Description: Generalized triangle inequality: the absolute value of a finite sum is less than or equal to the sum of absolute values. (Contributed by Mario Carneiro, 26-Mar-2014) (Revised by Mario Carneiro, 27-May-2014)

Ref Expression
Hypotheses seqabs.1 
|- ( ph -> N e. ( ZZ>= ` M ) )
seqabs.2 
|- ( ( ph /\ k e. ( M ... N ) ) -> ( F ` k ) e. CC )
seqabs.3 
|- ( ( ph /\ k e. ( M ... N ) ) -> ( G ` k ) = ( abs ` ( F ` k ) ) )
Assertion seqabs 
|- ( ph -> ( abs ` ( seq M ( + , F ) ` N ) ) <_ ( seq M ( + , G ) ` N ) )

Proof

Step Hyp Ref Expression
1 seqabs.1 
 |-  ( ph -> N e. ( ZZ>= ` M ) )
2 seqabs.2 
 |-  ( ( ph /\ k e. ( M ... N ) ) -> ( F ` k ) e.

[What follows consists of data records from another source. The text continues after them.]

O 5.944 8.238 11.728
O 8.552 10.098 11.729
Sn 5.852 0.001 12.998
Sn 8.472 1.833 12.998
Sn 11.094 3.666 12.996
Sn 13.713 5.5 12.994
Sn 4.627 7.334 12.994
Sn 7.249 9.165 12.996
O 12.256 1.99 13.139
O 9.932 5.343 13.149
O 8.424 7.498 13.139
O 6.073 10.832 13.149
O 9.64 0.161 13.151
O 4.681 1.684 13.198
Sn 2.606 1.826 13.219
O 7.293 3.51 13.198
Sn 5.238 3.669 13.245
O 3.183 3.824 13.187
Sn 7.872 5.509 13.219
O 5.797 5.652 13.187
O 12.547 7.172 13.158
O 3.457 9.003 13.158
O 11.04 9.328 13.15
Sn 10.486 7.337 13.255
Sn 13.102 9.166 13.252
Sn 15.718 10.996 13.255
O 7.165 0.913 14.345
O 9.783 2.751 14.346
O 12.415 4.573 14.349
O 3.321 6.41 14.341
O 5.944 8.235 14.349
O 8.558 10.083 14.346
O 2.558 1.812 15.236
O 7.902 5.549 15.236
O 11.689 0.002 15.285
O 10.486 7.348 15.285
O 13.098 9.171 15.281
O 5.226 3.686 15.352
Sn 7.165 0.913 16.331
Sn 9.782 2.756 16.333
Sn 12.409 4.574 16.336
Sn 3.305 6.432 16.322
Sn 5.944 8.241 16.336
Sn 8.554 10.085 16.333
O 9.179 0.83 16.646
O 5.126 1.06 16.58
O 11.811 2.641 16.633
Sn 3.841 2.692 16.58
O 7.727 2.878 16.58
O 2.76 4.469 16.643
Sn 6.635 4.646 16.579
O 10.377 4.693 16.613
O 5.336 6.271 16.643
O 13 6.508 16.62
O 7.966 8.14 16.633
O 3.925 8.35 16.62
O 10.57 9.99 16.646
O 6.53 10.19 16.613
Sn 1.274 0.893 16.747
Sn 9.206 6.439 16.747
Sn 11.797 8.256 16.735
Sn 14.405 10.08 16.735
O 2.631 1.831 17.867
O 7.858 5.486 17.867
O 10.502 7.34 17.921
O 13.11 9.155 17.904
O 15.709 10.981 17.921
O 5.268 3.623 18.009
N 5.81 2.857 18.918

A slab (NO96Sn48, net moment 3 μB), relaxed in r2SCAN+rVV10 with the first 72 atoms held:
145
Lattice="11.7086 0 0 4.0184 10.9974 0 0 0 30" pbc="T T F"
O 7.163 0.916 5
O 9.784 2.749 5
O 12.405 4.582 5
O 3.318 6.415 5
O 5.939 8.248 5
O 8.56 10.081 5
Sn 5.852 0 6.164
Sn 8.473 1.833 6.164
Sn 11.095 3.666 6.164
Sn 13.716 5.498 6.164
Sn 4.628 7.331 6.164
Sn 7.25 9.164 6.164
O 9.682 0.104 6.285
O 4.644 1.728 6.286
O 12.303 1.937 6.285
O 7.265 3.561 6.286
O 3.216 3.77 6.285
O 9.886 5.394 6.286
O 5.837 5.603 6.285
O 12.507 7.226 6.286
O 8.458 7.436 6.285
O 3.42 9.059 6.286
O 11.079 9.269 6.285
O 6.041 10.892 6.286
Sn 11.706 0 6.57
Sn 2.619 1.833 6.57
Sn 5.24 3.666 6.57
Sn 7.861 5.498 6.57
Sn 10.482 7.331 6.57
Sn 13.104 9.164 6.57
O 7.163 0.916 7.616
O 9.784 2.749 7.616
O 12.405 4.582 7.616
O 3.318 6.415 7.616
O 5.939 8.248 7.616
O 8.56 10.08 7.616
O 11.706 0 8.556
O 2.619 1.833 8.556
O 5.24 3.666 8.556
O 7.861 5.499 8.556
O 10.482 7.332 8.556
O 13.103 9.165 8.556
Sn 7.163 0.916 9.634
Sn 9.784 2.749 9.634
Sn 12.405 4.582 9.634
Sn 3.317 6.415 9.634
Sn 5.939 8.248 9.634
Sn 8.56 10.081 9.634
O 9.226 0.756 9.745
O 5.099 1.077 9.744
O 11.848 2.589 9.745
O 7.72 2.91 9.744
O 2.76 4.421 9.745
O 10.341 4.743 9.744
O 5.381 6.254 9.745
O 12.962 6.576 9.744
O 8.002 8.087 9.745
O 3.875 8.409 9.744
O 10.623 9.92 9.745
O 6.496 10.242 9.744
Sn 1.308 0.916 9.898
Sn 3.929 2.749 9.898
Sn 6.551 4.582 9.898
Sn 9.172 6.415 9.898
Sn 11.793 8.248 9.898
Sn 14.414 10.081 9.898
O 11.706 0 11.166
O 2.619 1.833 11.166
O 5.24 3.666 11.166
O 7.861 5.498 11.166
O 10.482 7.331 11.166
O 13.104 9.164 11.166
O 7.178 0.901 11.729
O 9.796 2.732 11.729
O 12.414 4.563 11.729
O 3.314 6.423 11.728
O 5.933 8.256 11.728
O 8.553 10.086 11.728
Sn 8.476 1.83 12.998
Sn 11.096 3.662 12.998
Sn 2.009 5.495 12.995
Sn 4.631 7.326 12.994
Sn 7.253 9.159 12.994
Sn 9.873 10.994 12.995
O 4.693 1.673 13.136
O 7.308 3.501 13.149
O 9.927 5.332 13.149
O 12.542 7.162 13.136
O 9.655 0.152 13.2
Sn 2.634 1.836 13.219
O 12.267 1.979 13.2
O 3.185 3.829 13.151
O 5.801 5.657 13.16
O 8.419 7.488 13.16
O 3.461 9.008 13.185
Sn 13.095 9.151 13.219
O 11.035 9.317 13.151
O 6.075 10.836 13.184
Sn 4.021 10.991 13.246
Sn 5.248 3.664 13.255
Sn 7.865 5.493 13.252
Sn 10.481 7.323 13.255
O 7.165 0.912 14.345
O 9.783 2.751 14.346
O 12.408 4.579 14.345
O 3.314 6.426 14.348
O 5.936 8.251 14.341
O 8.551 10.088 14.348
O 2.686 1.846 15.236
O 13.067 9.106 15.236
O 5.262 3.657 15.285
O 7.87 5.486 15.281
O 10.483 7.308 15.285
O 4.035 10.97 15.352
Sn 7.167 0.904 16.331
Sn 9.786 2.746 16.334
Sn 12.415 4.573 16.332
Sn 3.316 6.416 16.336
Sn 5.955 8.225 16.321
Sn 8.559 10.083 16.336
O 9.222 0.779 16.572
Sn 1.402 0.968 16.579
O 5.139 1.018 16.634
O 11.827 2.601 16.572
O 7.772 2.829 16.648
O 2.731 4.467 16.61
O 10.399 4.666 16.649
O 5.335 6.307 16.618
O 13.003 6.517 16.634
O 7.969 8.149 16.618
O 3.924 8.387 16.645
O 10.591 9.963 16.61
Sn 14.333 10.011 16.578
O 6.5 10.188 16.645
Sn 3.967 2.767 16.747
Sn 6.564 4.576 16.735
Sn 9.172 6.4 16.735
Sn 11.763 8.218 16.747
O 2.609 1.829 17.867
O 5.259 3.677 17.92
O 7.859 5.502 17.904
O 10.465 7.318 17.92
O 13.11 9.172 17.867
O 11.672 0.048 18.009
N 11.119 0.839 18.889

A slab (NO96Sn48, net moment 1 μB), relaxed in r2SCAN+rVV10 with the first 72 atoms held:
145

CC )
3 seqabs.3 
 |-  ( ( ph /\ k e. ( M ... N ) ) -> ( G ` k ) = ( abs ` ( F ` k ) ) )
4 fzfid 
 |-  ( ph -> ( M ... N ) e. Fin )
5 4 2 fsumabs 
 |-  ( ph -> ( abs ` sum_ k e. ( M ... N ) ( F ` k ) ) <_ sum_ k e. ( M ... N ) ( abs ` ( F ` k ) ) )
6 eqidd 
 |-  ( ( ph /\ k e. ( M ... N ) ) -> ( F ` k ) = ( F ` k ) )
7 6 1 2 fsumser 
 |-  ( ph -> sum_ k e. ( M ... N ) ( F ` k ) = ( seq M ( + , F ) ` N ) )
8 7 fveq2d 
 |-  ( ph -> ( abs ` sum_ k e. ( M ... N ) ( F ` k ) ) = ( abs ` ( seq M ( + , F ) ` N ) ) )
9 abscl 
 |-  ( ( F ` k ) e. CC -> ( abs ` ( F ` k ) ) e. RR )
10 9 recnd 
 |-  ( ( F ` k ) e. CC -> ( abs ` ( F ` k ) ) e. CC )
11 2 10 syl 
 |-  ( ( ph /\ k e. ( M ... N ) ) -> ( abs ` ( F ` k ) ) e. CC )
12 3 1 11 fsumser 
 |-  ( ph -> sum_ k e. ( M ... N ) ( abs ` ( F ` k ) ) = ( seq M ( + , G ) ` N ) )
13 5 8 12 3brtr3d 
 |-  ( ph -> ( abs ` ( seq M ( + , F ) ` N ) ) <_ ( seq M ( + , G ) ` N ) )